> _EXERCISE DETAILS_: Reprint the whole of the data exactly.

> _COLLECTED DATA_:
==*==

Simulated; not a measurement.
{"formula": "Li3AlSb2", "space_group": "Ibam", "property": "electric field gradients and quadrupole couplings", "method": {"name": "r²SCAN", "program": "dft", "known_error": "In our tests on 74 crystals, 83 quadrupole couplings of various elements lay typically 10% from the measured ones, and within 25% four times in five, though small ones can be far off."}, "notes": ["The gradients are for atoms at rest. Vzz is the tensor's principal value of largest size. A coupling is the size of eQVzz/h, for the isotope's tabulated quadrupole moment Q (Stone, IAEA, INDC(NDS)-0833, 2021). A site's number counts its element's sites in the structure's order.", "Spin–orbit coupling is left out, which can move the gradients at and beside Sb. In our tests it moved some heavy elements' by next to nothing, and Bi's in Bi₂Se₃ by over half.", "The remaining notes are on the crystal's structure and ground state.", "With spin–orbit coupling a gap in r²SCAN is usually too narrow, so it needn't be nearer the real one than the gap without."], "caution": "Some of these results are doubtful; see the notes after them.", "values": {"sites": {"Li1": {"Vzz_1e21_V_per_m2": 0.017, "asymmetry": 0.86, "isotope": "7Li", "quadrupole_coupling_size_MHz": 0.017, "highest_NQR_line_MHz": 0.009}, "Li2": {"Vzz_1e21_V_per_m2": 0.083, "asymmetry": 0.62, "isotope": "7Li", "quadrupole_coupling_size_MHz": 0.081, "highest_NQR_line_MHz": 0.043}, "Al": {"Vzz_1e21_V_per_m2": 0.64, "asymmetry": 0.11, "isotope": "27Al", "quadrupole_coupling_size_MHz": 2.26, "highest_NQR_line_MHz": 0.677}, "Sb": {"Vzz_1e21_V_per_m2": -14.0, "asymmetry": 0.19, "Vzz_axis": "at 87° to its shortest bond (to Al)", "isotope": "121Sb", "quadrupole_coupling_size_MHz": 184, "highest_NQR_line_MHz": 54.7}}}, "structure": {"cell": {"a": 5.871, "b": 13.9, "c": 6.467}, "sites": [["Li", "4a", 0, 0, 0.25], ["Li", "8j", 0.2392, 0.1755, 0], ["Al", "4b", 0.5, 0, 0.25], ["Sb", "8j", 0.2355, 0.3794, 0]], "relaxed_in": "r²SCAN", "starting_structure": "a calculated one, made by putting other elements into a structure from the Materials Project or the Crystallography Open Database and relaxing it with the learned potential PET-OMat"}, "ground_state": {"method": "r²SCAN", "program": "dft", "energy_above_hull_meV_per_atom": 36, "magnetic_order": "none"}, "notes_on_the_results": {"notes": ["By Löwdin's projections, Sb's p orbital along the axis of Vzz holds 1.61 electrons, and the two across it 1.32 each on average. These counts move charge from anions to cations, so they compare only between sites with like neighbours, and to about 0.03 electron. In our tests such counts followed large changes of a gradient, but not always those of about 10%.", "Where the asymmetry is near 1, Vzz's sign and axis say little.", "The remaining notes are on the crystal's structure and ground state.", "The crystal lies 36 meV per atom above another structure of this formula, one from our own calculations in space group I-42d.", "In r²SCAN, a gap as narrow as this crystal's is often half the real one, or less."]}, "run_times": {"this_property": ["r²SCAN single point with electric field gradients (12 atoms, 147 k-points): 13 s on 4 vCPUs (Intel Xeon).", "r²SCAN single point (12 atoms, 147 k-points): 14 s on 4 vCPUs (Intel Xeon).", "Together these used 1.8 vCPU-minutes."]}}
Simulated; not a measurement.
{"formula": "TaV2Ga2", "space_group": "C2/m", "property": "electric field gradients and quadrupole couplings", "method": {"name": "r²SCAN", "program": "dft", "known_error": "In our tests on 74 crystals, 83 quadrupole couplings of various elements lay typically 10% from the measured ones, and within 25% four times in five, though small ones can be far off."}, "notes": ["The gradients are for atoms at rest. Vzz is the tensor's principal value of largest size. A coupling is the size of eQVzz/h, for the isotope's tabulated quadrupole moment Q (Stone, IAEA, INDC(NDS)-0833, 2021).", "Spin–orbit coupling is left out, which can move the gradients at and beside Ta. In our tests it moved some heavy elements' by next to nothing, and Bi's in Bi₂Se₃ by over half."], "caution": "Some of these results are doubtful; see the notes after them.", "structure": {"cell": {"a": 8.975, "b": 3.417, "c": 6.569, "beta": 132.66}, "sites": [["Ta", "2a", 0, 0, 0], ["V", "4i", 0.4001, 0, 0.6133], ["Ga", "4i", 0.1853, 0, 0.7724]], "relaxed_in": "r²SCAN", "starting_structure": "a calculated one from the Alexandria database"}, "values": {"sites": {"Ta": {"Vzz_1e21_V_per_m2": 25.5, "asymmetry": 0.59, "isotope": "181Ta", "quadrupole_coupling_size_MHz": 1954, "highest_NQR_line_MHz": 403}, "V": {"Vzz_1e21_V_per_m2": -1.46, "asymmetry": 0.46, "isotope": "51V", "quadrupole_coupling_size_MHz": 1.83, "highest_NQR_line_MHz": 0.384}, "Ga": {"Vzz_1e21_V_per_m2": -7.36, "asymmetry": 0.72, "Vzz_axis": "at 43° to its shortest bond (to V)", "isotope": "69Ga", "quadrupole_coupling_size_MHz": 30.4, "highest_NQR_line_MHz": 16.5}}}, "ground_state": {"method": "r²SCAN", "program": "dft", "energy_above_hull_meV_per_atom": 101, "magnetic_order": "none"}, "notes_on_the_results": {"notes": ["By Löwdin's projections, Ga's p orbital along the axis of Vzz holds 0.95 electrons, and the two across it 0.78 each on average. These counts move charge from anions to cations, so they compare only between sites with like neighbours, and to about 0.03 electron. In our tests an imbalance of under 0.2 electron followed the gradient poorly.", "At Ta and V, a coarser mesh of k-points may change the gradient by up to a quarter, or by 0.04 × 10²¹ V/m² where it is small."]}, "run_times": {"this_property": ["r²SCAN single point with electric field gradients, 2 runs (5 atoms): 16 s (2,560 k-points) and 24 s (5,616 k-points) on 16 vCPUs (Intel Xeon).", "r²SCAN single point (5 atoms, 1,296 k-points): 28 s on 4 vCPUs (Intel Xeon).", "Together these used 13 vCPU-minutes."]}}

==*==

> _EXERCISE SOLUTION_:
Simulated; not a measurement.
{"formula": "Li3AlSb2", "space_group": "Ibam", "property": "electric field gradients and quadrupole couplings", "method": {"name": "r²SCAN", "program": "dft", "known_error": "In our tests on 74 crystals, 83 quadrupole couplings of various elements lay typically 10% from the measured ones, and within 25% four times in five, though small ones can be far off."}, "notes": ["The gradients are for atoms at rest. Vzz is the tensor's principal value of largest size. A coupling is the size of eQVzz/h, for the isotope's tabulated quadrupole moment Q (Stone, IAEA, INDC(NDS)-0833, 2021). A site's number counts its element's sites in the structure's order.", "Spin–orbit coupling is left out, which can move the gradients at and beside Sb. In our tests it moved some heavy elements' by next to nothing, and Bi's in Bi₂Se₃ by over half.", "The remaining notes are on the crystal's structure and ground state.", "With spin–orbit coupling a gap in r²SCAN is usually too narrow, so it needn't be nearer the real one than the gap without."], "caution": "Some of these results are doubtful; see the notes after them.", "values": {"sites": {"Li1": {"Vzz_1e21_V_per_m2": 0.017, "asymmetry": 0.86, "isotope": "7Li", "quadrupole_coupling_size_MHz": 0.017, "highest_NQR_line_MHz": 0.009}, "Li2": {"Vzz_1e21_V_per_m2": 0.083, "asymmetry": 0.62, "isotope": "7Li", "quadrupole_coupling_size_MHz": 0.081, "highest_NQR_line_MHz": 0.043}, "Al": {"Vzz_1e21_V_per_m2": 0.64, "asymmetry": 0.11, "isotope": "27Al", "quadrupole_coupling_size_MHz": 2.26, "highest_NQR_line_MHz": 0.677}, "Sb": {"Vzz_1e21_V_per_m2": -14.0, "asymmetry": 0.19, "Vzz_axis": "at 87° to its shortest bond (to Al)", "isotope": "121Sb", "quadrupole_coupling_size_MHz": 184, "highest_NQR_line_MHz": 54.7}}}, "structure": {"cell": {"a": 5.871, "b": 13.9, "c": 6.467}, "sites": [["Li", "4a", 0, 0, 0.25], ["Li", "8j", 0.2392, 0.1755, 0], ["Al", "4b", 0.5, 0, 0.25], ["Sb", "8j", 0.2355, 0.3794, 0]], "relaxed_in": "r²SCAN", "starting_structure": "a calculated one, made by putting other elements into a structure from the Materials Project or the Crystallography Open Database and relaxing it with the learned potential PET-OMat"}, "ground_state": {"method": "r²SCAN", "program": "dft", "energy_above_hull_meV_per_atom": 36, "magnetic_order": "none"}, "notes_on_the_results": {"notes": ["By Löwdin's projections, Sb's p orbital along the axis of Vzz holds 1.61 electrons, and the two across it 1.32 each on average. These counts move charge from anions to cations, so they compare only between sites with like neighbours, and to about 0.03 electron. In our tests such counts followed large changes of a gradient, but not always those of about 10%.", "Where the asymmetry is near 1, Vzz's sign and axis say little.", "The remaining notes are on the crystal's structure and ground state.", "The crystal lies 36 meV per atom above another structure of this formula, one from our own calculations in space group I-42d.", "In r²SCAN, a gap as narrow as this crystal's is often half the real one, or less."]}, "run_times": {"this_property": ["r²SCAN single point with electric field gradients (12 atoms, 147 k-points): 13 s on 4 vCPUs (Intel Xeon).", "r²SCAN single point (12 atoms, 147 k-points): 14 s on 4 vCPUs (Intel Xeon).", "Together these used 1.8 vCPU-minutes."]}}
Simulated; not a measurement.
{"formula": "TaV2Ga2", "space_group": "C2/m", "property": "electric field gradients and quadrupole couplings", "method": {"name": "r²SCAN", "program": "dft", "known_error": "In our tests on 74 crystals, 83 quadrupole couplings of various elements lay typically 10% from the measured ones, and within 25% four times in five, though small ones can be far off."}, "notes": ["The gradients are for atoms at rest. Vzz is the tensor's principal value of largest size. A coupling is the size of eQVzz/h, for the isotope's tabulated quadrupole moment Q (Stone, IAEA, INDC(NDS)-0833, 2021).", "Spin–orbit coupling is left out, which can move the gradients at and beside Ta. In our tests it moved some heavy elements' by next to nothing, and Bi's in Bi₂Se₃ by over half."], "caution": "Some of these results are doubtful; see the notes after them.", "structure": {"cell": {"a": 8.975, "b": 3.417, "c": 6.569, "beta": 132.66}, "sites": [["Ta", "2a", 0, 0, 0], ["V", "4i", 0.4001, 0, 0.6133], ["Ga", "4i", 0.1853, 0, 0.7724]], "relaxed_in": "r²SCAN", "starting_structure": "a calculated one from the Alexandria database"}, "values": {"sites": {"Ta": {"Vzz_1e21_V_per_m2": 25.5, "asymmetry": 0.59, "isotope": "181Ta", "quadrupole_coupling_size_MHz": 1954, "highest_NQR_line_MHz": 403}, "V": {"Vzz_1e21_V_per_m2": -1.46, "asymmetry": 0.46, "isotope": "51V", "quadrupole_coupling_size_MHz": 1.83, "highest_NQR_line_MHz": 0.384}, "Ga": {"Vzz_1e21_V_per_m2": -7.36, "asymmetry": 0.72, "Vzz_axis": "at 43° to its shortest bond (to V)", "isotope": "69Ga", "quadrupole_coupling_size_MHz": 30.4, "highest_NQR_line_MHz": 16.5}}}, "ground_state": {"method": "r²SCAN", "program": "dft", "energy_above_hull_meV_per_atom": 101, "magnetic_order": "none"}, "notes_on_the_results": {"notes": ["By Löwdin's projections, Ga's p orbital along the axis of Vzz holds 0.95 electrons, and the two across it 0.78 each on average. These counts move charge from anions to cations, so they compare only between sites with like neighbours, and to about 0.03 electron. In our tests an imbalance of under 0.2 electron followed the gradient poorly.", "At Ta and V, a coarser mesh of k-points may change the gradient by up to a quarter, or by 0.04 × 10²¹ V/m² where it is small."]}, "run_times": {"this_property": ["r²SCAN single point with electric field gradients, 2 runs (5 atoms): 16 s (2,560 k-points) and 24 s (5,616 k-points) on 16 vCPUs (Intel Xeon).", "r²SCAN single point (5 atoms, 1,296 k-points): 28 s on 4 vCPUs (Intel Xeon).", "Together these used 13 vCPU-minutes."]}}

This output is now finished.